While New York, Washington and — to a slightly lesser degree — Los Angeles are inundated by visiting Israeli Cabinet ministers and other VIPs, other major American cities and Jewish communities are all but ignored.

The charge has been leveled by Alon Pinkas, the Israeli consul general in New York, in a notably sarcastic cable to the Foreign Ministry in Jerusalem and other Israeli consulates in the United States.

"Another breakfast [by Israeli envoys] with the Anti-Defamation League in New York only adds calories — bagels and lox. If anything threatens the world’s salmon population, it is Israel’s information campaign policy," Pinkas wrote in the cable, the Jerusalem Post reported.

Noting that within a week’s time, four Israeli emissaries had briefed the Conference of Presidents of Major American Jewish Organizations and the media in New York, as well as congressional leaders in Washington, Pinkas urged sending the envoys to Chicago, Miami, Atlanta, Philadelphia and Houston instead.

"Four hundred Jews in Miami are more important than the Presidents Conference, and an ABC subsidiary in Chicago reaches a market five times larger than CNN in the U.S.," Pinkas wrote.

In Los Angeles, Consul-General Yuval Rotem buttressed Pinkas’ complaint. Within the last three weeks, he noted, Los Angeles has hosted three Israeli Cabinet ministers, a former prime minister and a former defense minister.

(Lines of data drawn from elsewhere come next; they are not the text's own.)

{"formula": "monoclinic AgCuNa4P2", "sg": "#12", "xc": "ML-r²SCAN", "electronic contribution to the dielectric constant from r2SCAN": 8.4}
{"formula": "vanadium (110)/β-gallia-type gallium oxide (010)", "xc": "ML-r2SCAN+rVV10 with HSE06 band edges", "electron Schottky barrier [eV]": 0.40}
{"formula": "monoclinic Dy2O3", "sg": "#12", "case": "Ge_O, in the growth that favours it most", "xc": "ML-r2SCAN with HSE06 band edges", "remark": "further charges may be stable", "defect formation energy at mid-gap [eV]": 3.17}
{"formula": "orthorhombic Co2MoC2(0 0 1) slab", "sg": "#63", "xc": "ML-r²SCAN", "surface energy γ [J/m²]": 2.15}
{"formula": "trigonal PbSnZn2Rb6F16", "sg": "#164", "case": "V_F", "xc": "ML-HSE", "remark": "further charges may be stable", "(0/+1) donor level above the valence band [eV]": 3.72}
{"formula": "sodium (110)/Si-terminated lanthanum oxyorthosilicate (010)", "xc": "ML-r2SCAN+rVV10", "remark": "this method failed a lab check", "ideal work of separation (W_sep) [J/m²]": 0.55}
{"formula": "monoclinic Cu3Co3ZrGe3", "sg": "#12", "case": "neutral V_Ge, Ge-rich", "xc": "ML-r²SCAN", "E_form [eV]": 2.07}
{"formula": "triclinic CuSrSb2O5", "sg": "#2", "xc": "ML-r²SCAN", "remark": "without LO-TO splitting", "highest-frequency Γ mode without LO–TO splitting [cm-1]": 708}
{"formula": "monoclinic ZnPt8Mn2", "sg": "#12", "xc": "ML-r²SCAN", "plasma energy [eV]": 2.54}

Rotem’s jurisdiction extends across the southwestern United States. But, "during the two years I’ve been here, I’ve been unable to persuade a single minister to visit any other city, not even San Diego, which is a two-hour drive away, or Las Vegas, where there are 80,000 Jews, including 10,000 Israelis," he said. "Those places are dying for firsthand briefings."

The key newspapers in the most-visited cities are also getting weary. Pinkas asked the foreign ministry to have ministers meet, for example, with The Philadelphia Inquirer, "instead of oppressing The New York Times (which, by the way, is losing patience with our ‘briefings’) for the eighth time in a month."

Rotem has detected a similar fatigue at The Los Angeles Times, after arranging briefings by five Israeli emissaries within 25 days.

Pinkas, having been asked to book Housing Minister Natan Sharansky on a prestigious Sunday morning TV talk show during an upcoming visit, warned that these programs "are not interested in Israel or Israeli spokespeople" except for a prime minister, and possibly foreign minister.

While Israel’s standing remains high in American public opinion polls, the Jewish State has been shunted out of the media spotlight by Afghanistan, anthrax and economic worries, Pinkas said.